> WHAT YOU WILL DO
Transcribe the stretch of entries below from the line with "O -3.512 -5.711 2.68" through the line with "V -7.003 -6.962 3.135", exactly and with both ends included; leave out all other lines.

——————————

Relaxed structures: LuVO4

In LuVO4, one O atom in 24 was replaced by H or Br. All runs used one cell of 36 atoms, in which the atoms and the lattice relaxed.

H substituting for O in LuVO4 (I41/amd), 1 in 24, spin-polarized, relaxed in HSE06:
36
Lattice="-7.0425 0 0 0 -7.0288 0.0324 -3.5213 -3.5576 9.3529" pbc="T T T"
V -3.521 -3.533 0.093
O -4.817 -7.04 0.488
O -2.226 -7.04 0.488
O -4.866 -3.542 1.126
O -2.177 -3.542 1.126
V -3.521 -7.039 1.587
Lu -7.043 -3.495 1.586
O -7.043 -1.28 2.014
O -7.043 -5.707 2.058
O -3.521 -1.315 2.638
O -3.521 -5.739 2.665
V -7.043 -7.012 3.135
Lu -3.521 -3.528 3.148
O -8.348 -3.451 3.632
O -5.737 -3.451 3.632
O -8.35 -7.03 4.213
O -5.735 -7.03 4.213
Lu -3.521 -7.07 4.706
V -7.043 -3.46 4.708
O -3.521 -4.854 5.167
O -3.521 -2.249 5.158
O -7.043 -4.816 5.72
O -7.043 -9.243 5.9
Lu -7.043 -7.001 6.23
V -3.521 -3.55 6.247
O -9.261 -7.098 6.722
O -4.824 -7.098 6.722
O -9.257 -3.556 7.327
O -4.828 -3.556 7.327
V -3.521 -7.083 7.808
Lu -7.043 -3.724 7.802
O -7.043 -5.847 8.133
H -7.043 -8.357 8.277
O -3.521 -8.381 8.895
O -3.521 -5.767 8.876
Lu -3.521 -3.557 9.349

H substituting for O in LuVO4 (I41/amd), 1 in 24, spin-polarized, relaxed in PBEsol:
36
Lattice="-7.0101 0 0 0 -6.9907 0.0337 -3.505 -3.5404 9.2952" pbc="T T T"
Lu 0 -6.985 0.033
V -3.505 -3.539 0.073
O -4.81 -7.009 0.474
O -2.2 -7.009 0.474
O -4.843 -3.54 1.115
O -2.167 -3.54 1.115
V -3.505 -7.004 1.579
Lu -7.01 -3.473 1.574
O -7.01 -5.657 2.03
O -7.01 -1.288 1.99
O -3.505 -1.33 2.633
O -3.505 -5.699 2.676
V -7.01 -6.971 3.117
Lu -3.505 -3.515 3.133
O -8.324 -3.433 3.589
O -5.697 -3.433 3.589
O -8.327 -6.991 4.202
O -5.693 -6.991 4.202
Lu -3.505 -7.029 4.676
V -7.01 -3.439 4.678
O -3.505 -4.839 5.127
O -3.505 -2.218 5.113
O -7.01 -4.802 5.705
O -7.01 -9.175 5.883
Lu -7.01 -6.965 6.185
V -3.505 -3.525 6.213
O -9.199 -7.055 6.672
O -4.821 -7.055 6.672
O -9.197 -3.529 7.299
O -4.823 -3.529 7.299
V -3.505 -7.041 7.762
Lu -7.01 -3.685 7.761
O -7.01 -5.815 8.101
H -7.01 -8.339 8.196
O -3.505 -5.72 8.843
O -3.505 -8.347 8.859

H substituting for O in LuVO4 (I41/amd), 1 in 24, spin-polarized, relaxed in r2SCAN:
36
Lattice="-7.0231 0 0 0 -7.0033 0.0333 -3.5116 -3.5459 9.357" pbc="T T T"
Lu 0 -7 0.033
V -3.512 -3.544 0.083
O -4.815 -7.017 0.483
O -2.208 -7.017 0.483
O -4.858 -3.537 1.126
O -2.165 -3.537 1.126
V -3.512 -7.016 1.589
Lu -7.023 -3.481 1.586
O -7.023 -1.286 2.009
O -7.023 -5.673 2.052
O -3.512 -1.325 2.647
O -3.512 -5.711 2.68
V -7.023 -6.985 3.14
Lu -3.512 -3.518 3.148
O -8.336 -3.439 3.622
O -5.71 -3.439 3.622
O -8.339 -7.004 4.225
O -5.707 -7.004 4.225
Lu -3.512 -7.043 4.708
V -7.023 -3.446 4.709
O -3.512 -4.846 5.164
O -3.512 -2.228 5.153
O -7.023 -4.807 5.733
O -7.023 -9.196 5.909
Lu -7.023 -6.976 6.236
V -3.512 -3.534 6.252
O -9.224 -7.071 6.719
O -4.823 -7.071 6.719
O -9.219 -3.538 7.339
O -4.827 -3.538 7.339
V -3.512 -7.055 7.813
Lu -7.023 -3.7 7.81
O -7.023 -5.823 8.142
H -7.023 -8.347 8.26
O -3.512 -8.36 8.91
O -3.512 -5.733 8.891

H substituting for O in LuVO4 (I41/amd), 1 in 24, spin-polarized, relaxed in r2SCAN+D3(BJ):
36
Lattice="-7.0028 0 0 0 -6.9802 0.0341 -3.5014 -3.5354 9.3373" pbc="T T T"
Lu 0 -6.975 0.034
V -3.501 -3.54 0.079
O -4.803 -6.993 0.482
O -2.199 -6.993 0.482
O -4.845 -3.529 1.122
O -2.157 -3.529 1.122
V -3.501 -6.994 1.587
Lu -7.003 -3.469 1.583
O -7.003 -5.651 2.049
O -7.003 -1.283 2.004
O -3.501 -1.325 2.642
O -3.501 -5.692 2.678
V -7.003 -6.962 3.135
Lu -3.501 -3.508 3.14
O -8.315 -3.426 3.613
O -5.691 -3.426 3.613
O -8.317 -6.982 4.218
O -5.688 -6.982 4.218
Lu -3.501 -7.021 4.699
V -7.003 -3.434 4.699
O -3.501 -2.218 5.14
O -3.501 -4.833 5.154
O -7.003 -4.794 5.721
O -7.003 -9.164 5.901
Lu -7.003 -6.953 6.225
V -3.501 -3.522 6.239
O -9.194 -7.05 6.705
O -4.811 -7.05 6.705
O -9.19 -3.524 7.326
O -4.815 -3.524 7.326
V -3.501 -7.033 7.797
Lu -7.003 -3.683 7.795
O -7.003 -5.804 8.127
H -7.003 -8.328 8.238
O -3.501 -8.335 8.894
O -3.501 -5.712 8.873

Br substituting for O in LuVO4 (I41/amd), 1 in 24, spin-polarized, relaxed in HSE06:
36
Lattice="-7.0011 0 0 0 -7.2075 0.033 -3.5005 -3.6478 9.4769" pbc="T T T"
V -3.501 -2.914 0.276
O -4.804 -0.28 0.509
O -2.197 -0.28 0.509
O -4.819 -3.331 1.322
O -2.182 -3.331 1.322
V -3.501 -7.241 1.622
Lu -7.001 -3.604 1.608
O -7.001 -5.912 2.021
O -7.001 -1.331 2.077
O -3.501 -5.864 2.61
O -3.501 -1.267 2.756
V -7.001 -7.205 3.13
Lu -3.501 -3.619 3.187
O -8.3 -3.635 3.665
O -5.702 -3.635 3.665
O -8.297 -7.204 4.244
O -5.705 -7.204 4.244
V -7.001 -3.613 4.724
Lu -3.501 -7.249 4.774
O -3.501 -4.979 5.221
O -3.501 -2.342 5.24
O -7.001 -4.978 5.753
O -7.001 -2.322 5.824
Lu -7.001 -7.209 6.205
V -3.501 -3.669 6.298
O -9.209 -7.277 6.783
O -4.793 -7.277 6.783
O -9.207 -3.686 7.404
O -4.795 -3.686 7.404
Lu -7.001 -3.9 7.724
V -3.501 -7.285 7.898
O -7.001 -5.934 8.138
Br -7.001 -8.669 8.72
O -3.501 -8.587 8.995
O -3.501 -5.962 8.964
Lu -3.501 -3.693 9.447

Br substituting for O in LuVO4 (I41/amd), 1 in 24, spin-polarized, relaxed in PBEsol:
36
Lattice="-6.9734 0 0 0 -7.14 0.0358 -3.4867 -3.6177 9.4198" pbc="T T T"
V -3.487 -2.83 0.29
O -4.794 -0.32 0.481
O -2.18 -0.32 0.481
O -4.81 -3.28 1.315
O -2.164 -3.28 1.315
V -3.487 -7.174 1.606
Lu -6.973 -3.576 1.595
O -6.973 -5.84 1.991
O -6.973 -1.342 2.045
O -3.487 -5.785 2.601
O -3.487 -1.274 2.749
V -6.973 -7.139 3.113
Lu -3.487 -3.581 3.176
O -8.281 -3.603 3.626
O -5.666 -3.603 3.626
O -8.28 -7.145 4.231
O -5.666 -7.145 4.231
V -6.973 -3.577 4.695
Lu -3.487 -7.182 4.75
O -3.487 -4.949 5.174
O -3.487 -2.297 5.191
O -6.973 -4.953 5.72
O -6.973 -2.289 5.828
Lu -6.973 -7.159 6.172
V -3.487 -3.631 6.263
O -9.158 -7.22 6.733
O -4.789 -7.22 6.733
O -9.158 -3.646 7.374
O -4.789 -3.646 7.374
Lu -6.973 -3.852 7.681
V -3.487 -7.226 7.853
O -6.973 -5.887 8.06
Br -6.973 -8.582 8.723
O -3.487 -5.895 8.927
O -3.487 -8.536 8.964
Lu -3.487 -3.665 9.391

Br substituting for O in LuVO4 (I41/amd), 1 in 24, spin-polarized, relaxed in r2SCAN:
36
Lattice="-6.9811 0 0 0 -7.1639 0.0333 -3.4905 -3.6261 9.4871" pbc="T T T"
V -3.491 -2.845 0.282
O -4.798 -0.32 0.499
O -2.183 -0.32 0.499
O -4.813 -3.294 1.326
O -2.168 -3.294 1.326
V -3.491 -7.197 1.621
Lu -6.981 -3.586 1.606
O -6.981 -5.863 2.011
O -6.981 -1.34 2.075
O -3.491 -5.806 2.612
O -3.491 -1.266 2.771
V -6.981 -7.161 3.136
Lu -3.491 -3.59 3.186
O -8.288 -3.613 3.659
O -5.675 -3.613 3.659
O -8.285 -7.161 4.256
O -5.677 -7.161 4.256
V -6.981 -3.586 4.726
Lu -3.491 -7.206 4.782
O -3.491 -4.961 5.215
O -3.491 -2.309 5.235
O -6.981 -4.96 5.757
O -6.981 -2.292 5.848
Lu -6.981 -7.174 6.215
V -3.491 -3.645 6.303
O -9.172 -7.239 6.784
O -4.79 -7.239 6.784
O -9.171 -3.662 7.419
O -4.791 -3.662 7.419
Lu -6.981 -3.864 7.722
V -3.491 -7.248 7.907
O -6.981 -5.896 8.123
Br -6.981 -8.617 8.773
O -3.491 -8.56 9.014
O -3.491 -5.918 8.984
Lu -3.491 -3.677 9.458

Br substituting for O in LuVO4 (I41/amd), 1 in 24, spin-polarized, relaxed in r2SCAN+D3(BJ):
36
Lattice="-6.9601 0 0 0 -7.1356 0.0324 -3.48 -3.6107 9.4666" pbc="T T T"
V -3.48 -2.813 0.284
O -4.783 -0.333 0.494
O -2.177 -0.333 0.494
O -4.801 -3.276 1.323
O -2.159 -3.276 1.323
V -3.48 -7.166 1.614
Lu -6.96 -3.575 1.601
O -6.96 -5.838 2.002
O -6.96 -1.339 2.07
O -3.48 -5.779 2.607
O -3.48 -1.262 2.763
V -6.96 -7.133 3.128
Lu -3.48 -3.573 3.178
O -8.265 -3.6 3.651
O -5.655 -3.6 3.651
O -8.263 -7.134 4.246
O -5.657 -7.134 4.246
V -6.96 -3.571 4.715
Lu -3.48 -7.174 4.771
O -3.48 -4.942 5.203
O -3.48 -2.294 5.221
O -6.96 -4.944 5.741
O -6.96 -2.281 5.842
Lu -6.96 -7.149 6.204
V -3.48 -3.627 6.29
O -9.142 -7.212 6.768
O -4.778 -7.212 6.768
O -9.142 -3.643 7.405
O -4.778 -3.643 7.405
Lu -6.96 -3.842 7.704
V -3.48 -7.221 7.89
O -6.96 -5.873 8.098
Br -6.96 -8.581 8.772
O -3.48 -8.531 8.996
O -3.48 -5.892 8.965
Lu -3.48 -3.661 9.437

——————————

> ANSWER SECTION
O -3.512 -5.711 2.68
V -7.023 -6.985 3.14
Lu -3.512 -3.518 3.148
O -8.336 -3.439 3.622
O -5.71 -3.439 3.622
O -8.339 -7.004 4.225
O -5.707 -7.004 4.225
Lu -3.512 -7.043 4.708
V -7.023 -3.446 4.709
O -3.512 -4.846 5.164
O -3.512 -2.228 5.153
O -7.023 -4.807 5.733
O -7.023 -9.196 5.909
Lu -7.023 -6.976 6.236
V -3.512 -3.534 6.252
O -9.224 -7.071 6.719
O -4.823 -7.071 6.719
O -9.219 -3.538 7.339
O -4.827 -3.538 7.339
V -3.512 -7.055 7.813
Lu -7.023 -3.7 7.81
O -7.023 -5.823 8.142
H -7.023 -8.347 8.26
O -3.512 -8.36 8.91
O -3.512 -5.733 8.891

H substituting for O in LuVO4 (I41/amd), 1 in 24, spin-polarized, relaxed in r2SCAN+D3(BJ):
36
Lattice="-7.0028 0 0 0 -6.9802 0.0341 -3.5014 -3.5354 9.3373" pbc="T T T"
Lu 0 -6.975 0.034
V -3.501 -3.54 0.079
O -4.803 -6.993 0.482
O -2.199 -6.993 0.482
O -4.845 -3.529 1.122
O -2.157 -3.529 1.122
V -3.501 -6.994 1.587
Lu -7.003 -3.469 1.583
O -7.003 -5.651 2.049
O -7.003 -1.283 2.004
O -3.501 -1.325 2.642
O -3.501 -5.692 2.678
V -7.003 -6.962 3.135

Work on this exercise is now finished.